Welcome to whack the
LA Times Day at INOTBB. Of course, this whacking is of Bill Plaschke, which is more or less shooting a columnist in a barrel. In
today's sports section Plaschke began with the obvious--"Gagne over"--and then moved to the ridiculous, as he tried to figure out how Gagne burned so bright, so fast. (In the spirit of full disclosure, I must fess up that I had Gagne on my fantasy team in his dominant years, and he helped me win. Bonds was also on my team those years. You can decide what that means about steroids rumors about the two of them, although I never really saw them palsing around in the fantasy clubhouse. And why, yes, my head
has always been this big.)
Actually, Plaschke does let the steroids rumor into his piece, only to dismiss it by writing:
A more definitive reason for the breakdown is his prolonged use at the end of the 2004 season, after then-general manager Paul DePodesta traded away his setup man, Guillermo Mota, on July 31.Two days after that trade, Gagne pitched three innings. A few days later, he pitched 2 2/3 innings. The Dodgers rode his back to the playoffs, but he was never the same.Now, if you read Plaschke, not only do you have my sympathy, unless you like your brain hurting, but also you have to know that everything bad that has ever happened to the Dodgers is because of Paul DePodesta. He is for Plaschke what Bill Clinton is for Republicans. And DePodesta's Monica Lewinsky is Paul Lo Duca. OK, so the metaphor not only breaks down, but it leaves you with one nasty image in your head. But for Plaschke, the trade of LoDuca, Juan Encarnacion, and Mota to the Marlins for Brad Penny and Hee Seop Choi was the downfall of everything truly Dodger-rific. You might as well have handed over Tommy Lasorda's Dodger Blue testicles along with Lo Duca, who was the Dodger's heart.

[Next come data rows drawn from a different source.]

Ba$_{2}$RuNbO$_{6}$ (barium ruthenium niobium oxide) (P4/mmm, No. 123) by PBE => lattice constant a 4.099 Å, lattice constant c 8.095 Å
ordered Mg$_{0.8}$Zn$_{0.2}$O (C2/m, No. 12), F dopant on an O site ($\mathrm{F_{O}}$) (next to 4 Mg and 2 Zn), substitution level 1/15 by PBE => lattice constant a 10.14 Å, lattice constant b 3.042 Å, lattice constant c 7.495 Å, mean distance from the doped site to its 6 nearest neighbours 2.272 Å, change in volume per atom 2.975 %
TiNiSi$_{2}$ (titanium nickel silicide) (P4/mmm, No. 123), Ta dopant on a Ti site ($\mathrm{Ta_{Ti}}$), substitution level 1/8 by PBEsol => lattice constant a 3.784 Å, lattice constant c 3.498 Å, mean distance from the doped site to its 12 nearest neighbours 2.646 Å, change in volume per atom 0.772 %
beta-Si$_{3}$N$_{4}$, O dopant on a N site ($\mathrm{O_{N}}$) (site 1 of 2), substitution level 1/16 by PBEsol (remark: doubtful) => lattice constant a 7.620 Å, lattice constant c 2.942 Å
BiSbSeTe$_{2}$ (Pm, No. 6), I dopant on a Te site ($\mathrm{I_{Te}}$) (next to 1 Bi, 2 Sb and 3 Te), I doping level: 25% by PBE+D3(BJ) => lattice constant a 7.509 Å, lattice constant b 4.331 Å, lattice constant c 10.14 Å, mean distance from the doped site to its 6 nearest neighbours 3.445 Å, change in volume per atom 3.684 %
YSc4N5 (I4/mmm), Zr substituting for Y, 1 in 5 by r2SCAN => lattice constant a 3.238 Å, lattice constant c 22.83 Å, mean distance from the doped site to its 6 nearest neighbours 2.238 Å, change in volume per atom -1.149 %
zinc-blende InAs (F$\bar{4}$3m, No. 216), Te dopant on an As site ($\mathrm{Te_{As}}$), substitution level 1/16 by PBE => lattice constant a 6.224 Å, mean distance from the doped site to its 4 nearest neighbours 2.927 Å, change in volume per atom 2.471 %
AlZn (P-6m2), Sn substituting for Al, 1 in 18 by PBEsol => lattice constant a 2.816 Å, lattice constant c 4.592 Å, mean distance from the doped site to its 12 nearest neighbours 2.898 Å, change in volume per atom 2.044 %
Sc$_{2}$Au$_{2}$SnGe (scandium gold tin germanide) (P$\bar{4}$m2, No. 115), Pb dopant on an Au site ($\mathrm{Pb_{Au}}$), Pb doping level: 25% by r2SCAN => lattice constant a 4.667 Å, lattice constant c 6.363 Å, mean distance from the doped site to its 8 nearest neighbours 3.021 Å, change in volume per atom 8.087 %
ZrTa$_{5}$C$_{6}$ (zirconium tantalum carbide) (P$\bar{3}$m1, No. 164), B dopant on a C site ($\mathrm{B_{C}}$) (site 1 of 3), substitution level 1/24 by r2SCAN => lattice constant a 3.184 Å, lattice constant c 15.62 Å, mean distance from the doped site to its 6 nearest neighbours 2.252 Å, change in volume per atom 0.343 %
NbSi2 (P3212) by PBEsol => lattice constant a 4.770 Å, lattice constant c 6.569 Å
Y$_{3}$InP$_{4}$ (yttrium indium phosphide) (Pm$\bar{3}$m, No. 221) by r2SCAN => lattice constant a 5.665 Å
fluorite-type LuH$_{2}$ (Fm$\bar{3}$m, No. 225), N dopant on a H site ($\mathrm{N_{H}}$), substitution level 1/16 by r2SCAN => lattice constant a 5.052 Å, mean distance from the doped site to its 4 nearest neighbours 2.163 Å, change in volume per atom 2.973 %
LaIrSi$_{3}$ (lanthanum iridium silicide) (I4mm, No. 107) by r2SCAN => lattice constant a 4.287 Å, lattice constant c 9.871 Å; vs experimental value: a = 4.282, c = 9.838 Å (diffraction)
delta3-MoN by PBE => lattice constant a 5.743 Å, lattice constant c 5.659 Å; vs experimental value: a = 5.725, c = 5.608 Å (hexagonal, superstructure cell with doubled axes)
ordered Mg$_{0.5}$Zn$_{0.5}$Se (R$\bar{3}$m, No. 166), Ga dopant on a Zn site ($\mathrm{Ga_{Zn}}$), substitution level 1/7 by PBE => lattice constant a 3.857 Å, lattice constant c 18.91 Å, mean distance from the doped site to its 6 nearest neighbours 2.709 Å, change in volume per atom 0.682 %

It's never quite clear why Plaschke hates DePo so. Maybe because he was younger than Plaschke, or because he was smarter, but then most of us would have to hate the
LA Times scribbler. But it's not a coincidence that Plaschke most complained that DePodesta was a stat man, and the thing he did most wrong was trade away an intangibles player like Lo Duca (who I've come to appreciate this year as a Met, even if he cheated on his Playboy model wife with a 20-year-old, and even if he shouldn't bat second--that's a baseball reference and not a follow-up to the affair issue).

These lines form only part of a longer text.